Harbourside cranes to become tourist attractionJuly 15, 2009
Four industrial cranes on Bristol’s harbourside are set to become working tourist attractions as part of new plans for the Museum of Bristol.
The cranes, on the dockside near the Prince Street bridge, last worked commercially in 1974.
They did not work again until restored by enthusiasts for the Bristol Old Vic’s 2001 play Up the Feeder, Down The Mouth and Back Again.
Council bosses have now revealed they will be used to hoist exhibits into the new museum, and will then be moved down the dockside to become visitor attractions.
They will be able to take six members of the public at a time for spectacular views of the city harbourside.
Martin Jones was given a preview of what tourists can see by crane volunteer and enthusiast Dave Cole, aka ‘Dave The Crane’. Hear the results below.

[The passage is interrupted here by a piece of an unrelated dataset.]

Rough figures, taken from calculations and perturbed at random

approximate HSE06 gives the N_O substitutional defect immediately neighbouring N substituting for O in monoclinic HfO2 (P21/c) a binding energy of the neutral pair of 1.56 eV.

Bristol City Council Deputy Leader Simon Cook also moved to quash persistent rumours the Museum of Bristol project is over budget and behind schedule.
He said: “It’s not behind schedule and it’s in budget. There have been a lot of rumours and scare stories about this. I don’t know why.
“I’m very happy with the progress of the museum. It’s still on course to open in spring 2011. I don’t have any concerns about it.”
He also reassured Bristolians the project would not be hit further by the council’s current £30m shortfall in its budget.
He said: “That’s a revenue shortfall; this is a capital project. They are different pots of money. All the funding for this is secure and the business plan means that there are opportunities to raise a revenue stream once it is open.”